Why your Financial Advisor should be an independent fiduciary


When I decided to become a financial planner in the 80s I choose to work at Ameriprise Financial (at the time was called IDS). I was paid strictly on commissions and sold only IDS products. We had very strict sales goals to be met on an ongoing basis or one would face termination. Later on, I joined a Wall Street firm that was also very cut-throat. We did only institutional business with sophisticated professionals that were highly educated and financially astute. These sophisticated professionals were experts in the investment community and needed no hand-holding.

Years later in the early 90's, I decided to return to serving individuals’ investment and planning needs. I wanted to do so without being subjected to high pressure sales quotas or sales competitions designed to push insurance and other packaged products on investors in order to maximize the company's bottom line. I choose to form an independent Registered Investment Advisor firm, which by law is held to the "Fiduciary Standard". Advisors that are fiduciaries must act prudently and put the client's interests ahead of their own vs. the "Suitability Standard" (brokers are only obligated to do what is "suitable") which other financial services professionals follow. In fulfilling the "Fiduciary Standard", all of a fiduciary's fees must be fully disclosed and transparent. It still amazes me when I ask someone what percentage or amount of fees and commissions they're paying their broker and they have no idea. With a fiduciary you know.

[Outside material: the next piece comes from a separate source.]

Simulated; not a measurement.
{"formula": "Re4Si7", "space_group": "Cm", "property": "relaxed structure and formation energy", "method": {"name": "r²SCAN", "program": "our DFT code", "known_error": "On alloys and other crystals with few anions or none in our tests, it missed measured formation enthalpies by 0.05 eV per atom and volumes by 1.5% on average. Its competing phases and elements may have used any of our builds. Put on one zero, their energies agreed within 0.13 meV per atom in nine of ten, but about one magnetic run in fifty ended in another state."}, "notes": ["The values with spin–orbit coupling rest on a further run, with no atom moved. All the others leave it out. In our tests on six compounds, our DFT code and VASP differed by 0.01 eV per atom on average in the coupling's effect on the formation energy.", "The hull is built from a list of measured and predicted phases of these elements, in the same method. Most of those were relaxed by a learned potential and then loosely by DFT, which in a few left the potential's cell as it was.", "In our tests the cohesive energies of 22 transition metals missed by 0.4 eV per atom on average, and a compound carries its elements' errors in proportion.", "A label such as Re1 counts that element's sites, in the structure's order.", "The formation energy is relative to hcp Re and diamond Si.", "The relaxed crystal is itself among the listed phases, one from the Materials Project.", "Its two gaps alone don't show whether spin–orbit coupling has inverted the bands.", "In an intermetallic compound, boride, carbide or silicide of a transition metal, the gap in r²SCAN can be too wide as well as too narrow."], "caution": "Some of these results are doubtful; see the notes after them.", "structure": {"cell": {"a": 23.246, "b": 3.122, "c": 8.311, "beta": 92.63}, "sites": [["Re", "2a", 0, 0, 0], ["Re", "2a", 0.1178, 0, 0.8586], ["Re", "2a", 0.2455, 0, 0.7341], ["Re", "2a", 0.369, 0, 0.6117], ["Re", "2a", 0.4954, 0, 0.4799], ["Re", "2a", 0.6193, 0, 0.3753], ["Re", "2a", 0.7488, 0, 0.2482], ["Re", "2a", 0.8689, 0, 0.1177], ["Si", "2a", 0.0376, 0, 0.286], ["Si", "2a", 0.0771, 0, 0.5733], ["Si", "2a", 0.2002, 0, 0.4341], ["Si", "2a", 0.2813, 0, 0.0326], ["Si", "2a", 0.3298, 0, 0.3183], ["Si", "2a", 0.4506, 0, 0.185], ["Si", "2a", 0.5276, 0, 0.7794], ["Si", "2a", 0.5799, 0, 0.0792], ["Si", "2a", 0.6628, 0, 0.6644], ["Si", "2a", 0.6797, 0, 0.0223], ["Si", "2a", 0.7854, 0, 0.5359], ["Si", "2a", 0.8247, 0, 0.8312], ["Si", "2a", 0.9148, 0, 0.4157], ["Si", "2a", 0.9248, 0, 0.7935]], "relaxed_in": "r²SCAN", "before_relaxation": {"source": "a calculated one from the Materials Project", "space_group": "Cm", "cell": {"a": 23.408, "b": 3.142, "c": 8.372, "beta": 92.61}, "sites": [["Re", "2a", 0, 0, 0], ["Re", "2a", 0.118, 0, 0.8594], ["Re", "2a", 0.2457, 0, 0.734], ["Re", "2a", 0.3694, 0, 0.6114], ["Re", "2a", 0.4954, 0, 0.4805], ["Re", "2a", 0.6195, 0, 0.3754], ["Re", "2a", 0.7489, 0, 0.2485], ["Re", "2a", 0.8689, 0, 0.1178], ["Si", "2a", 0.0374, 0, 0.2862], ["Si", "2a", 0.0774, 0, 0.5743], ["Si", "2a", 0.2003, 0, 0.4346], ["Si", "2a", 0.2806, 0, 0.032], ["Si", "2a", 0.3301, 0, 0.3187], ["Si", "2a", 0.4504, 0, 0.1846], ["Si", "2a", 0.5274, 0, 0.7789], ["Si", "2a", 0.5797, 0, 0.0804], ["Si", "2a", 0.663, 0, 0.6654], ["Si", "2a", 0.6793, 0, 0.0252], ["Si", "2a", 0.7856, 0, 0.5357], ["Si", "2a", 0.8251, 0, 0.8324], ["Si", "2a", 0.9149, 0, 0.4155], ["Si", "2a", 0.9254, 0, 0.7921]]}}, "values": {"formation_energy_eV_per_atom": -0.35, "energy_above_hull_meV_per_atom": 71, "cohesive_energy_eV_per_atom": 6.06, "band_gap_eV": 0.15, "gap_is_direct": false, "least_direct_gap_eV": 0.36, "density_g_per_cm3": 10.38, "volume_Å3_per_atom": 13.7, "magnetic_order": "none", "formation_energy_with_spin_orbit_eV_per_atom": -0.315, "band_gap_with_spin_orbit_eV": 0.08, "least_direct_gap_with_spin_orbit_eV": 0.33, "dimensions_of_bonding": 3, "is_polar": true, "nearest_neighbours_Å": {"Si–Si": 2.36, "Re–Si": 2.39}, "neighbours": {"Re1 and Re7": "8 Si at 2.39 to 2.52 Å and 4 Re at 3.03 to 3.24 Å", "Re2 and Re4": "9 Si at 2.49 to 2.67 Å and 4 Re at 3.03 to 3.19 Å", "Re3, Re5 and Re6": "8 Si at 2.48 to 2.66 Å and 4 Re at 3.05 to 3.24 Å", "Re8": "9 Si (8 at 2.49 to 2.65 and 1 at 3.04 Å) and 4 Re (1 at 3.04, 2 at 3.12 and 1 at 3.24 Å)", "Si1, Si2, Si5 and Si11": "5 Re at 2.48 to 2.56 Å and 5 Si at 2.52 to 2.66 Å", "Si3, Si6, Si9 and Si13": "5 Re at 2.48 to 2.66 Å and 4 Si at 2.62 to 2.66 Å", "Si4 and Si7": "5 Re at 2.51 to 2.67 Å and 5 Si at 2.53 to 2.86 Å", "Si8": "4 Si (1 at 2.39, 2 at 2.55 and 1 at 2.72 Å) and 5 Re (2 at 2.49 and 3 at 2.59 Å)", "Si10": "3 Si (1 at 2.39 and 2 at 2.83 Å) and 3 Re (1 at 2.41 and 2 at 2.49 Å)", "Si12": "4 Si (1 at 2.36, 2 at 2.53 and 1 at 2.58 Å) and 5 Re (2 at 2.52, 1 at 2.55 and 2 at 2.65 Å)", "Si14": "3 Si (1 at 2.36 and 2 at 2.86 Å) and 4 Re (1 at 2.39, 2 at 2.49 and 1 at 3.04 Å)"}, "lowest_mixture_of_other_formulas": [{"formula": "ReSi2", "space_group": "C2/m", "share_of_atoms": 0.818, "formation_energy_eV_per_atom": -0.258, "structure_is_by_analogy": true}, {"formula": "ReSi", "space_group": "P2_13", "share_of_atoms": 0.182, "formation_energy_eV_per_atom": -0.293, "structure_is_from": "the Materials Project"}], "energy_above_that_mixture_meV_per_atom": -86}, "measured": ["Measured on ReSi1.75 (alloy): band gap 0.16 eV (single crystal, thermal gap from resistivity slope above 300 K, current along a, intrinsic resistivity).", "Measured on ReSi1.75 (alloy, triclinic, P1): band gap 0.12 eV (298 K, indirect, optical measurements).", "Measured on ReSi1.75 (alloy, triclinic, P1): smallest direct gap 0.36 eV (298 K, optical measurements)."], "notes_on_the_results": {"notes": ["DFT reaches this structure both by itself and after a learned potential has taken the relaxation's first steps. No distortion of lower symmetry was looked for, except any that an order of spins or orbitals brings, so the crystal may be unstable against one.", "With a gap as narrow as this crystal's, r²SCAN can put the wrong valley lowest, as it does in Ge.", "The crystal lies 71 meV per atom above another structure of this formula, one from the Materials Project in space group Cm too but with its atoms arranged differently. That structure has a formation energy of −0.421 eV per atom and 13.7 Å³ per atom, and is listed with 22 atoms in its primitive cell. On its own mesh of k-points, that structure's gap is zero in r²SCAN.", "No moments survive from a start with parallel spins.", "The band gap is indirect, from the zone-boundary point k = (1, 0, 0) to a point near k = (1, 0.17, 0). The least direct gap lies at a point near k = (0.67, 0, −0.22). Here k is in the reciprocal axes of the conventional cell."]}, "run_times": {"relaxation_and_ground_state": ["The learned potential PET-MAD, first guess at the structure, which DFT may not use (22 atoms): 13 s on 4 vCPUs (Intel Xeon).", "Our DFT code, r²SCAN single point, 6 runs (22 atoms): from 10 s to 17 s (both of those: 192 k-points) on 16 vCPUs (AMD EPYC), summing to 78 s.", "Our DFT code, r²SCAN single point, 2 runs (22 atoms, 45 k-points): 15 s (light settings) and 22 s on 4 vCPUs (AMD EPYC).", "Our DFT code, r²SCAN relaxation, 2 runs (22 atoms): 10 s (40 k-points, 6 steps) and 16 s (60 k-points, 8 steps) on 16 vCPUs (AMD EPYC).", "Our DFT code, r²SCAN single point with band energies, 3 runs (22 atoms, 80 k-points): from 11 s (bands at 22 k-points) to 29 s (bands at 139 k-points) on 16 vCPUs (AMD EPYC), summing to 59 s.", "Our DFT code, r²SCAN+SOC single point with band energies, 2 runs (22 atoms, 45 k-points): 27 s (bands at 13 k-points) and 27 s (with a search for the band edges over many further k-points) on 16 vCPUs (AMD EPYC).", "Together these used 61 vCPU-minutes."]}}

There are few if any conflicts of interest when doing business with an fiduciary and if there are, she/he must disclose them. An example of a potential conflict may be when the fiduciary is getting paid based on a percentage of assets managed and the advisor recommends taking a mortgage on a house and investing the rest vs. paying off the house. Salesmen/brokers aren't inherently bad; in fact, many are quite competent, but due to pressure from their bosses are forced to push what the firm wants pushed vs. what the client needs.

The bottom line is this, unless you have the time and ability to become an expert in the discipline of investing and financial planning, it pays to have a professional you can trust who puts your interests first when guiding you through the many years of change you will go through on your journey to reaching your financial goals.